City brokers deal with other municipalities, lands nearly $20 million in savings for area customers, hands over thousands of accounts and gets nothing in return?

Rockford’s Central Services Manager Carrie Eklund says that’s exactly what the city did when it decided to waive an administrative fee, a small amount that would be added onto everyone’s bill and funneled back to the city.

The state’s new electrical aggregation law allows cities to do it, Eklund said, and some have. But not Rockford.

“We are getting no compensation from this whatsoever,” she said. “The option was there, and we chose not to use it. We wanted to pass along all of the savings to our residents and small businesses.”

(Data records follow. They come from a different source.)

Relaxed structures from a DFT study of the etch step (*O)3Si(OH) + H2O(g) → (*O)2Si(OH)2 + *OH (H2O breaking the Si-O back bond) on α-cristobalite SiO2(101) with 4.9 single silanols per nm²

They can include metastable forms and reference structures, such as a clean host or a free molecule. Learned potentials proposed many of the starting structures, and made any amorphous part.

A slab (H18O65Si32), relaxed in r2SCAN+rVV10 with the first 40 atoms held:
115
Lattice="12.8567 0 0 -2.0524 12.6918 0 0 0 22.5" pbc="T T F"
H 7.08 2.814 6
H 3.353 5.987 6
H -0.375 9.16 6
H 8.755 12.333 6
H 1.73 0.184 6.474
H 10.859 3.357 6.474
H 7.132 6.53 6.474
H 3.405 9.703 6.474
O 5.86 1.102 7.332
O 2.133 4.275 7.332
O 11.262 7.448 7.332
O 7.535 10.621 7.332
Si 6.589 2.542 7.355
Si 2.862 5.715 7.355
Si -0.866 8.888 7.355
Si 8.264 12.061 7.355
Si 2.254 0.295 7.843
O 9.267 0.518 7.774
Si 11.383 3.467 7.843
O 5.539 3.691 7.774
Si 7.656 6.64 7.843
O 1.812 6.864 7.774
Si 3.929 9.813 7.843
O 10.941 10.037 7.774
O 0 2.816 7.898
O 9.129 5.989 7.898
O 5.402 9.162 7.898
O 1.675 12.335 7.898
Si 5.232 0.017 8.345
O 2.383 1.84 8.29
Si 1.505 3.19 8.345
O 11.512 5.013 8.29
Si 10.634 6.363 8.345
O 7.785 8.186 8.29
Si 6.907 9.536 8.345
O 4.058 11.358 8.29
O 7.806 2.577 8.414
O 4.078 5.75 8.414
O 0.351 8.923 8.414
O 9.481 12.096 8.414
Si 9.109 1.723 8.843
O 10.408 2.68 8.862
Si 5.377 4.891 8.855
O 6.679 5.849 8.863
Si 1.648 8.065 8.852
O 2.954 9.016 8.865
Si 10.777 11.237 8.851
O -0.774 12.189 8.864
O 5.272 0.623 9.841
O 1.541 3.837 9.82
O 10.669 7.017 9.816
O 6.897 10.156 9.839
O 8.947 1.145 10.341
O 1.431 7.488 10.345
O 10.539 10.668 10.342
O 5.197 4.31 10.353
O 0.142 2.132 11.228
O 9.175 5.373 11.203
Si 4.609 0.369 11.289
Si 0.893 3.566 11.267
Si 9.991 6.77 11.252
O 5.481 8.529 11.343
Si 6.275 9.94 11.31
O 1.76 11.656 11.269
O 3.601 1.59 11.609
O -0.151 4.748 11.613
O 8.987 7.983 11.598
O 5.282 11.163 11.676
Si 9.46 1.405 11.852
Si 5.678 4.509 11.889
Si 1.918 7.671 11.878
Si 11.077 10.841 11.861
O -0.318 10.188 11.993
O 10.913 0.767 12.122
O 7.159 3.909 12.125
O 3.389 7.038 12.069
O 9.58 2.974 12.2
Si 8.7 4.321 12.345
O 5.781 6.076 12.269
O 2.048 9.223 12.297
O -1.633 12.401 12.259
O 5.761 0.387 12.433
Si 12.47 1.101 12.368
O 2.059 3.592 12.388
O 11.148 6.748 12.381
Si 4.915 7.432 12.397
O 7.462 9.971 12.408
Si 1.198 10.602 12.378
Si -0.393 5.882 12.747
O 8.39 0.674 12.815
Si 3.369 2.713 12.753
O 4.644 3.707 12.841
O 0.881 6.873 12.833
Si 8.77 9.088 12.762
O 10.047 10.076 12.848
Si 5.098 12.335 12.776
O -0.162 1.787 13.83
O 8.93 4.996 13.811
O 1.33 11.278 13.835
O 4.987 8.027 13.913
H 9.837 4.959 14.147
H 0.741 1.742 14.175
O 3.013 1.986 14.166
O -0.758 5.169 14.165
O 8.431 8.361 14.175
H 3.369 1.102 14.313
H -0.377 4.301 14.336
H 8.756 7.464 14.307
H 5.866 8.166 14.284
O 4.998 11.72 14.289
H 1.896 10.767 14.478
H 5.759 11.898 14.846
H 3.359 9.132 14.959
H 3.821 10.573 15.058
O 3.092 9.986 15.323

A slab (H18O65Si32), relaxed in r2SCAN+rVV10 with the first 40 atoms held:
115
Lattice="12.8567 0 0 -2.0524 12.6918 0 0 0 22.5" pbc="T T F"
H 7.08 2.814 6
H 3.353 5.987 6
H -0.375 9.16 6
H 8.755 12.333 6
H 1.73 0.184 6.474
H 10.859 3.357 6.474
H 7.132 6.53 6.474
H 3.405 9.703 6.474
O 5.86 1.102 7.332
O 2.133 4.275 7.332
O 11.262 7.448 7.332
O 7.535 10.621 7.332
Si 6.589 2.542 7.355
Si 2.862 5.715 7.355
Si -0.866 8.888 7.355
Si 8.264 12.061 7.355
Si 2.254 0.295 7.843
O 9.267 0.518 7.774
Si 11.383 3.467 7.843
O 5.539 3.691 7.774
Si 7.656 6.64 7.843
O 1.812 6.864 7.774
Si 3.929 9.813 7.843
O 10.941 10.037 7.774
O 0 2.816 7.898
O 9.129 5.989 7.898
O 5.402 9.162 7.898
O 1.675 12.335 7.898
Si 5.232 0.017 8.345
O 2.383 1.84 8.29
Si 1.505 3.19 8.345
O 11.512 5.013 8.29
Si 10.634 6.363 8.345
O 7.785 8.186 8.29
Si 6.907 9.536 8.345
O 4.058 11.358 8.29
O 7.806 2.577 8.414
O 4.078 5.75 8.414
O 0.351 8.923 8.414
O 9.481 12.096 8.414
Si 9.109 1.722 8.848
O 10.408 2.679 8.861
Si 5.378 4.891 8.852
O 6.678 5.849 8.864
Si 1.649 8.065 8.85
O 2.953 9.018 8.866
Si 10.777 11.237 8.852
O -0.774 12.189 8.865
O 5.264 0.625 9.839
O 1.54 3.834 9.822
O 10.674 7.014 9.818
O 6.89 10.171 9.832
O 8.941 1.151 10.345
O 5.192 4.312 10.349
O 1.443 7.483 10.345
O 10.548 10.67 10.347
O 0.137 2.125 11.228
O 9.187 5.356 11.198
Si 4.614 0.386 11.295
Si 0.885 3.56 11.265
Si 9.992 6.759 11.25
O 5.466 8.539 11.312
Si 6.26 9.959 11.301
O 1.746 11.678 11.286
O 3.603 1.61 11.608
O -0.159 4.745 11.606
O 8.982 7.968 11.588
O 5.263 11.165 11.686
Si 9.433 1.39 11.87
Si 5.679 4.515 11.881
Si 1.917 7.668 11.879
Si 11.064 10.841 11.872
O -0.323 10.199 12.024
O 10.898 0.764 12.12
O 7.155 3.914 12.119
O 3.391 7.047 12.104
O 9.568 2.962 12.222
O 5.789 6.087 12.248
Si 8.698 4.314 12.345
O 2.049 9.226 12.284
O -1.653 12.399 12.282
O 5.759 0.407 12.433
Si 12.45 1.103 12.372
O 2.047 3.598 12.39
O 11.146 6.743 12.385
Si 4.927 7.441 12.369
O 7.452 9.957 12.39
Si 1.2 10.604 12.372
Si 3.368 2.732 12.75
Si -0.395 5.874 12.744
Si 8.754 9.075 12.75
O 8.368 0.661 12.822
O 4.635 3.735 12.839
O 0.876 6.873 12.83
O 10.037 10.055 12.846
Si 5.078 12.316 12.829
O -0.177 1.807 13.827
O 8.916 5.015 13.803
O 5.056 8.049 13.89
O 1.37 11.25 13.851
H 0.726 1.755 14.171
O 3.018 2.015 14.171
H 9.816 4.963 14.155
O -0.74 5.154 14.164
H 5.957 8.241 14.19
O 8.396 8.329 14.152
H 3.438 1.167 14.35
H -0.407 4.258 14.293
H 8.7 7.42 14.258
O 5.026 11.734 14.323
H 1.911 10.714 14.458
H 4.352 11.1 14.617
H 3.814 9.049 14.735
O 3.3 9.748 15.191
H 3.366 9.552 16.129

A slab (H18O65Si32), relaxed in r2SCAN+rVV10 with the first 40 atoms held:
115
Lattice="12.8567 0 0 -2.0524 12.6918 0 0 0 22.5" pbc="T T F"
H 7.08 2.814 6
H 3.353 5.987 6
H -0.375 9.16 6
H 8.755 12.333 6
H 1.73 0.184 6.474
H 10.859 3.357 6.474
H 7.132 6.53 6.474
H 3.405 9.703 6.474
O 5.86 1.102 7.332
O 2.133 4.275 7.332
O 11.262 7.448 7.332
O 7.535 10.621 7.332
Si 6.589 2.542 7.355
Si 2.862 5.715 7.355
Si -0.866 8.888 7.355
Si 8.264 12.061 7.355
Si 2.254 0.295 7.843
O 9.267 0.518 7.774
Si 11.383 3.467 7.843
O 5.539 3.691 7.774
Si 7.656 6.64 7.843
O 1.812 6.864 7.774
Si 3.929 9.813 7.843
O 10.941 10.037 7.774
O 0 2.816 7.898
O 9.129 5.989 7.898
O 5.402 9.162 7.898
O 1.675 12.335 7.898
Si 5.232 0.017 8.345
O 2.383 1.84 8.29
Si 1.505 3.19 8.345
O 11.512 5.013 8.29
Si 10.634 6.363 8.345
O 7.785 8.186 8.29
Si 6.907 9.536 8.345
O 4.058 11.358 8.29
O 7.806 2.577 8.414
O 4.078 5.75 8.414
O 0.351 8.923 8.414
O 9.481 12.096 8.414
Si 10.773 11.236 8.848
Si 9.109 1.72 8.85
O 10.408 2.677 8.864
Si 5.379 4.894 8.854
O 6.681 5.849 8.862
Si 1.65 8.065 8.856
O 2.952 9.021 8.863
O -0.773 12.185 8.867
O 5.232 0.611 9.848
O 1.541 3.829 9.825
O 10.67 7.013 9.818
O 6.933 10.188 9.819
O 10.5 10.655 10.327
O 8.939 1.149 10.353
O 5.206 4.332 10.359
O 1.466 7.493 10.356
O 0.152 2.121 11.242
O 9.228 5.328 11.212
O 5.477 8.522 11.221
Si 4.612 0.414 11.324
Si 0.892 3.561 11.273
Si 10.005 6.748 11.257
Si 6.279 9.928 11.263
O 1.771 11.701 11.417
O -0.156 4.744 11.612
O 8.974 7.939 11.602
O 5.267 11.135 11.627
O 3.63 1.649 11.657
Si 11.055 10.811 11.838
Si 9.453 1.366 11.875
Si 5.696 4.555 11.889
Si 1.938 7.692 11.896
O -0.341 10.14 11.911
O 10.92 0.75 12.114
O 7.165 3.936 12.133
O 3.42 7.094 12.125
O -1.637 12.367 12.239
O 9.552 2.929 12.258
O 5.815 6.123 12.262
O 2.035 9.248 12.307
O 5.817 0.454 12.413
Si 12.479 1.073 12.368
O 2.047 3.608 12.403
Si 8.715 4.304 12.364
O 11.166 6.756 12.383
Si 4.96 7.489 12.365
O 7.44 9.935 12.386
Si 1.129 10.587 12.416
Si -0.377 5.885 12.744
Si 8.752 9.061 12.749
Si 5.092 12.286 12.745
O 8.41 0.584 12.834
Si 3.384 2.784 12.793
O 0.903 6.867 12.83
O 10.032 10.043 12.833
O 4.649 3.791 12.853
O -0.145 1.734 13.838
O 8.948 5.002 13.821
O 5.173 8.203 13.819
O 0.987 11.109 13.925
H 0.757 1.677 14.185
O 3.059 2.121 14.233
H 9.856 4.964 14.153
O -0.743 5.179 14.168
H 6.077 8.17 14.163
O 8.39 8.339 14.164
O 4.852 11.601 14.216
H 8.739 7.452 14.308
H 4.895 10.637 14.257
H -0.331 4.331 14.36
H 1.609 11.699 14.387
H 3.706 1.512 14.629
H 3.503 12.425 15.055
O 4.688 0.099 15.328
H 2.565 12.642 16.274

A slab (H18O65Si32), relaxed in r2SCAN+rVV10 with the first 40 atoms held:
115
Lattice="12.8567 0 0 -2.0524 12.6918 0 0 0 22.5" pbc="T T F"
H 7.08 2.814 6
H 3.353 5.987 6
H -0.375 9.16 6
H 8.755 12.333 6
H 1.73 0.184 6.474
H 10.859 3.357 6.474
H 7.132 6.53 6.474
H 3.405 9.703 6.474
O 5.86 1.102 7.332
O 2.133 4.275 7.332
O 11.262 7.448 7.332
O 7.535 10.621 7.332
Si 6.589 2.542 7.355
Si 2.862 5.715 7.355
Si -0.866 8.888 7.355
Si 8.264 12.061 7.355
Si 2.254 0.294 7.843
O 9.266 0.518 7.774
Si 11.383 3.467 7.843
O 5.539 3.691 7.774
Si 7.656 6.64 7.843
O 1.812 6.864 7.774
Si 3.929 9.813 7.843
O 10.942 10.037 7.774
O 0 2.816 7.898
O 9.129 5.989 7.898
O 5.402 9.162 7.898
O 1.675 12.335 7.898
Si 5.232 0.017 8.345
O 2.383 1.84 8.29
Si 1.505 3.19 8.345
O 11.512 5.013 8.29
Si 10.634 6.363 8.345
O 7.785 8.186 8.29
Si 6.907 9.536 8.345
O 4.058 11.358 8.29
O 7.806 2.577 8.414
O 4.078 5.75 8.414
O 0.351 8.923 8.414
O 9.48 12.096 8.414
Si 5.381 4.895 8.848
Si 9.102 1.714 8.856
O 10.405 2.669 8.865
O 6.679 5.852 8.861
Si 1.65 8.065 8.853
O 2.952 9.021 8.861
Si 10.782 11.238 8.854
O -0.774 12.196 8.861
O 5.245 0.661 9.824
O 1.512 3.841 9.821
O 10.635 7.022 9.818
O 6.956 10.18 9.818
O 5.226 4.308 10.345
O 1.46 7.484 10.346
O 8.885 1.111 10.352
O 10.614 10.673 10.357
H 5.312 11.987 10.99
Si 6.225 9.981 11.24
Si 4.547 0.559 11.277
O -0.051 2.291 11.255
Si 0.798 3.668 11.252
O 9.039 5.543 11.287
Si 9.933 6.893 11.261
O 5.444 8.568 11.275
O 1.758 11.821 11.383
O 3.483 1.765 11.499
O -0.175 4.924 11.539
O 5.136 11.164 11.462
O 8.991 8.166 11.558
Si 9.356 1.483 11.87
Si 5.655 4.576 11.881
Si 1.916 7.752 11.879
Si 11.065 10.968 11.888
O 9.539 3.08 12.012
O 10.792 0.829 12.189
O 7.11 3.955 12.238
O 5.769 6.145 12.211
O 3.378 7.129 12.156
O 2.033 9.328 12.182
O -0.327 10.376 12.194
O -1.707 12.552 12.177
O 5.708 0.79 12.356
Si 12.349 1.21 12.38
O 1.936 3.668 12.407
Si 8.667 4.391 12.362
O 11.091 6.862 12.392
Si 4.926 7.511 12.394
O 7.357 10.059 12.394
Si 1.234 10.708 12.445
Si 3.29 2.837 12.709
Si -0.428 6.01 12.717
Si 8.714 9.248 12.737
O 4.57 3.827 12.815
O 0.837 7.009 12.834
O 9.977 10.249 12.849
O 8.266 0.9 12.9
Si 6.794 0.684 13.545
O -0.248 1.845 13.856
O 8.958 4.897 13.875
O 5.13 8.14 13.873
H 4.93 11.193 13.863
O 1.456 11.236 13.957
O 3.023 2.117 14.139
H 9.887 4.93 14.148
O -0.791 5.253 14.115
O 8.366 8.514 14.146
H 0.634 1.717 14.226
H 6.034 8.211 14.203
H -0.316 4.445 14.335
H 2.364 11.332 14.272
O 4.581 11.96 14.325
H 6.522 2.714 14.417
H 8.966 7.849 14.493
H 3.778 1.766 14.621
O 6.433 1.792 14.674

“Fee?” We need to get our terms straight. A city accepting a so-called “administrative fee” could reasonably be suspected of pursuing electrical aggregation in order to lap up a new trickle of revenue; said “fee” should then be known as a kickback whether it is legal or not. A city accepting this “fee” while concurrently collecting a tax on electricity usage could also be described as a despicable double-dipper. And, finally, a city that has not set this “fee” separately in a public meeting, as it is obligated to do in setting other fees and taxes, should be seen as an administration lacking in public morality.

Here we’ve gotten to the crux of the matter. Noteworthy as it is that Rockford residents will save a little money, the heartiest pat on the administrative back should be about the ethics of the decision.